There are lots of reasons for making albums, and Mike Compton's "Rotten Taters" is one that was made for the best reason of all: because some people simply wanted to hear it. Fans in Australia pooled the funds and got Compton into a studio to do precisely what he does best, which is to play the mandolin.
If we're being entirely honest, Compton can seem like a bit of an anomaly these days, especially with all the attention that Chris Thile is bringing to the mandolin. Thile is an innovator, an experimenter, looking for new territory to conquer, and that is something audiences seem to prize not only of mandolin players, of course, but musicians generally.
Compton, on the other hand, is more of a preservationist, continuing the music that Bill Monroe innovated on the mandolin and which set the standard for two generations of bluegrass mandolin players. He pays homage to Monroe, though perhaps not always intentionally. As he has said in interviews, he just plays what he plays. And what he plays is a style that is based very much in rhythm playing, not lead. It can at times sound rough and unrefined, and for the uninitiated, this album could be somewhat confusing.
Many of the pieces here, especially the traditional ones, are repetitive in the way that old time music is ("Hallie's Hornpipe" and "Torment of Billie" for example). Where jazz music would have a head which is then improvised over, here we simply have the head, or the main theme of the piece, repeated, with any improvisation being very subtle and limited. It's not always beautiful in a Hallmark card kind of way. Some might unfairly use the word monotonous for some of the moments here, those aspects that could be somewhat alienating.
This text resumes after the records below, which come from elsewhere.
Predictions of a model fitted to DFT for real and hypothetical materials (not first-principles results).

Compound; Symmetry; Functional; Incompressibility [GPa]
tetragonal YNp3Ca2Si2N4; I-4m2; ML-r²SCAN; 103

Estimates, from a fitted model

Columns: ML-estimated Debye characteristic temperature [K]; ML-estimated volume per atom [Å³]; ML-estimated formation enthalpy [eV/atom]; ML-estimated highest phonon frequency [cm-1]; ML-estimated thermal conductivity [W/(m K)]
Cr0.04Ni0.96 = 469 10.97 0.02 298 75
Ti3Al0.23Ga0.77 = 439 16.61 -0.31 324 6.5
MoRu₂ = 443 14.23 -0.03 251 35.1
Fe4B2Al3 = 593 10.56 -0.36 745 7.9
Al3Zr10Co = 296 20.8 -0.36 294 7.3
Ag₀.₉₄Na₀.₀₆Cl = 154 21.8 -0.71 169 0.488
Sr₂Co₃As₂O₂ (I4/mmm, no. 139) = 272 16.08 -1.3 461 4.50
RbCsZrTe₃ = 123 41.7 -1.2 225 0.59
CrCd2 = 232 18.92 0.10 188 18.3
Ba₃Al₂Sb₄ (Pnma, no. 62) = 197 35.1 -0.9 292 1.13
Zr₄.₄₉Ti₀.₅₁Sn₃ = 304 21.9 -0.70 273 6.3
Ta3AlSe6 = 244 21.1 -1.0 392 1.93
CrPt0.5Pd0.5Ge = 260 15.00 -0.35 259 3.19
Mg₀.₉Ni₀.₁O = 897 9.33 -2.9 557 13.4
Au₀.₈₆Fe₀.₁₄ = 162 16.44 0.05 167 31.2
Ta₇Ti₃ = 220 18.01 -0.02 238 15.7
InS₂ (P2₁/c, no. 14) = 247 22.3 -0.57 412 2.25
WO₂.₆F₀.₄ = 352 13.08 -2.3 1063 5.5
W₀.₁Mo₇.₉Ga₄₁ = 247 17.42 -0.14 294 9.7
SrTe3P2 = 191 29.6 -0.63 352 1.12
Ti₀.₉₉Zr₀.₀₁ = 404 17.71 -0.03 220 21.3
Ag4BS4Cl2O2F4 = 155 19.12 -1.1 1317 0.415
NaSn2O2 = 247 19.22 -1.4 537 2.15
Rh₃S₂ = 377 14.83 -0.39 413 14.1
CuH₁₀Ti₄N₆Cl₂O₄ = 390 10.84 -1.2 2909 2.54
Tm₄MgGe = 233 25.8 -0.47 226 1.29
NdC₂Cl₂ = 247 20.2 -1.3 1428 1.65
GeInRh (P6₃mc, no. 186) = 291 17.38 -0.45 244 13.1
LuNi0.68Si3.0674Al0.0626 = 465 16.22 -0.57 413 19.5
La3(Ge3Ru4)2 = 332 17.56 -0.57 301 5.5
Na2LaTa2O7 = 416 13.41 -3.1 865 1.88
Ba₀.₃₄Sr₀.₆₆Pb₃ = 131 31.7 -0.44 130 13.2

But for mandolin players and fans -- the kind of listener that has some idea of what this is and where it is coming from -- this recording is pure gold through and through.
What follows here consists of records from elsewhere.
SeCl2OF6(1 0 5) surface (I-4m2, tetragonal), from the bulk band edges; ML-HSE06 hybrid DFT; E_vac − E_CBM: 4.9 eV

Estimates, from a fitted model

For each compound: ML-estimated high-frequency permittivity; ML-estimated total thermal conductivity [W/(m K)]
AlGa2N3 4.73 32.7
Al0.62In0.38P 8.0 16.8
AgAl3Ba9F28 2.13 1.25
CdMg3N3Rb 4.93 4.64
IrNaSe2 9.4 3.10
Hg2Li6S11Zn6 5.0 1.52
CdO4Sm2 4.13 2.77
Fe12Mg2O22Sr2 4.83 4.84
KTe2Yb 6.4 1.39
Al0.6272Ge0.0128In0.13Ga0.23N 4.58 12.1
F6Se 1.92 1.47
LiN7Sr4W2 5.3 2.64
BrGa 6.0 1.21
Rb4S17Sb8Zn3 6.4 0.77
GeLiO5Sb [Pnma, #62] 3.20 4.62
RhBr3 [C2/m] 6.0 1.98
CdTe0.97S0.03 7.2 3.17
K0.2Cs0.8Br 2.67 0.68
Y4FeS7 6.3 1.68
Hg3NiSe4 12.9 0.56
CaTi4Ni3O12 5.6 2.90
H2O3Ti 4.10 2.97
Ge3O12Y4 3.31 5.1
GaGeMg2N 12.4 8.5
Learned estimates of DFT results for real and hypothetical materials (not first-principles results):

| compound | space group | functional | bulk modulus [GPa] |
|---|---|---|---|
| Ag₂InAlO₄ | C2/m | ML-r2SCAN | 144 |
| VTa₃Ni₃Al₅ | Cm | ML-r2SCAN | 182 |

# Values estimated by a neural network (not simulated directly)

Calculations on the Ca0.5Pb0.5ZrO3–Ba0.5Sr0.5Zr0.75Hf0.25O3 heterointerface, (001) orientation, at the in-plane lattice constant of Sr0.5Ca0.5Zr0.75Ti0.25O3 with an ML model of a dielectric-dependent hybrid with spin–orbit coupling (remark: this method failed a lab check) yield a conduction band offset of the second layer with respect to the first layer of -0.22 eV. Calculations on C15H11ClN2O3 (space group P-1, #2) with ML-r2SCAN+rVV10 yield a ΔH_f of -0.15 eV per atom. Calculations on a-Lu0.71Si0.29O1.645 with ML-r2SCAN with HSE06's shift (remark: a learned potential made the glass; this method failed a lab check) yield an estimated optical gap E_opt from Tauc extrapolation of 5.61 eV. With ML-DFT (r2SCAN), we obtain for amorphous Si69Ge31 oxynitride with 19% N (remark: a learned potential made the glass) a dielectric constant κ (static) of 5.31. Calculations on KTaO3/YIn0.5Lu0.5O3 on SrHfO3(001) with an ML model of a dielectric-dependent hybrid with spin–orbit coupling (remark: this method failed a lab check) yield a conduction band offset of the second layer with respect to the first layer of 2.13 eV. With ML-r2SCAN+rVV10, we obtain for In2GdCuBr6 (space group C2, #5) an effective hole mass of 2.02 mₑ. Calculations on crystalline W3AlN4 in contact with amorphous ZrO2 with ML-DFT (r2SCAN) (remark: a learned potential made the glass; this method failed a lab check) yield a metal gate effective work function of 4.13 eV. With ML-DFT (r2SCAN), we obtain for AlCu4Mg (space group F-43m) an incompressibility of 124 GPa.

Given that "Rotten Taters" is Compton's first solo release, we've only ever heard him in ensemble settings through the screen of others' creative ideas. Indeed, Compton has made a career playing on the recordings of others, and he once summed up his philosophy of studio work as "do what the man says, collect your money and go home." Between that and his signature sound lies the reason he has gotten the work that he has. Never one to pull focus, he's added flavor to many, many fantastic recordings over the years, some of the most notable ones being the last six studio albums of John Hartford, those of the Nashville Bluegrass Band and the soundtrack to the film "O Brother Where Art Thou," as well as a collaboration with the guitar great David Grier.
Still, through those projects, Compton has rightly earned a reputation as one of the best. Here, for the first time, is pure, unadorned Compton. In some ways, it's like hearing a great artist for the first time. Tracks like "How Do you Want Your Rollin' Done" and "I'll Tell you About the Women" seem, in a sense, like portraits of Compton himself, his effervescence and humor laid bare, things which are ever only glimpsed in his sets with the Nashville Bluegrass Band.
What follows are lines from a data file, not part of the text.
{"formula": "amorphous SiO2/HfO2 with an oxide layer of 75% Dy and 25% Te", "xc": "ML-DFT (r2SCAN)", "remark": "a learned potential made the glass; this method failed a lab check; the HfO2 is largely crystalline", "threshold voltage shift [V]": -0.418}
{"formula": "amorphous SiO2/HfO2 stack with an oxide layer whose cations are 75% yttrium and 25% zirconium", "xc": "ML-DFT (r2SCAN)", "remark": "a learned potential made the glass; this method failed a lab check; the HfO2 is largely crystalline", "threshold voltage shift [V]": -0.307}
{"formula": "amorphous SiO2/HfO2 stack with an oxide layer whose cations are 75% aluminum and 25% boron", "xc": "ML-DFT (r2SCAN)", "remark": "a learned potential made the glass; this method failed a lab check; the HfO2 is largely crystalline", "threshold voltage shift [V]": 0.136}
{"formula": "amorphous SiO2/HfO2 stack with an oxide layer whose cations are 75% lanthanum and 25% titanium", "xc": "ML-DFT (r2SCAN)", "remark": "a learned potential made the glass; this method failed a lab check; the HfO2 is largely crystalline", "threshold voltage shift [V]": -0.496}
{"formula": "amorphous SiO2/HfO2 stack with an oxide layer whose cations are 75% calcium and 25% titanium", "xc": "ML-DFT (r2SCAN)", "remark": "a learned potential made the glass; this method failed a lab check; the HfO2 is largely crystalline", "threshold voltage shift [V]": -0.660}
{"formula": "amorphous SiO2/HfO2 stack with an oxide layer whose cations are 50% lanthanum and 50% vanadium", "xc": "ML-DFT (r2SCAN)", "remark": "a learned potential made the glass; this method failed a lab check; the HfO2 is largely crystalline", "threshold voltage shift [V]": -0.386}
{"formula": "amorphous SiO2/HfO2 stack with an oxide layer whose cations are 75% strontium and 25% yttrium", "xc": "ML-DFT (r2SCAN)", "remark": "a learned potential made the glass; this method failed a lab check; the HfO2 is largely crystalline", "threshold voltage shift [V]": -1.012}
{"formula": "amorphous SiO2/HfO2 stack with an oxide layer whose cations are 50% europium and 50% titanium", "xc": "ML-DFT (r2SCAN)", "remark": "a learned potential made the glass; this method failed a lab check; the HfO2 is largely crystalline", "threshold voltage shift [V]": -0.224}
{"formula": "amorphous SiO2/HfO2 stack with an oxide layer whose cations are 75% lanthanum and 25% gadolinium", "xc": "ML-DFT (r2SCAN)", "remark": "a learned potential made the glass; this method failed a lab check; the HfO2 is largely crystalline", "threshold voltage shift [V]": -0.608}
{"formula": "amorphous SiO2/HfO2 stack with an oxide layer whose cations are 75% tin and 25% actinium", "xc": "ML-DFT (r2SCAN)", "remark": "a learned potential made the glass; this method failed a lab check; the HfO2 is largely crystalline", "threshold voltage shift [V]": -0.219}
{"formula": "amorphous SiO2/HfO2 with an oxide layer of 75% Ge and 25% Rb", "xc": "ML-DFT (r2SCAN)", "remark": "a learned potential made the glass; this method failed a lab check; the HfO2 is largely crystalline", "threshold voltage shift [V]": -0.700}
{"formula": "amorphous SiO2/HfO2 stack with an oxide layer whose cations are 75% titanium and 25% gadolinium", "xc": "ML-DFT (r2SCAN)", "remark": "a learned potential made the glass; this method failed a lab check; the HfO2 is largely crystalline", "threshold voltage shift [V]": -0.142}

Of note, the cut "Forever has Come to an End" is stark and longing, excellently accompanied only by mandolin chords and cross-picking, bringing out the desperation of the lyric. (Compton has spoken glowingly of Tim O'Brien's work, and "Forever" seems to make a nod in O'Brien's direction.) "Jenny Lynn" is a tribute to Monroe, remaining very close to Monroe's style, as is the original piece "Wood Butcher's Walkabout" (which, incidentally, is like a master class in the slides that are a hallmark of Comptons' playing).
Ultimately, if this recording isn't for everyone, it's also a reminder that no albums ever are, no matter how the critics laud them or how many people buy them. This collection, like Compton himself, is just what it is. It's a brilliant collection intended for an audience of listeners that share its vocabulary, a fairly specific audience of people that, rightfully, will simply eat it up. It's a great statement from a wonderful musician that, in the minds of many, has been eagerly awaited and undoubtedly overdue.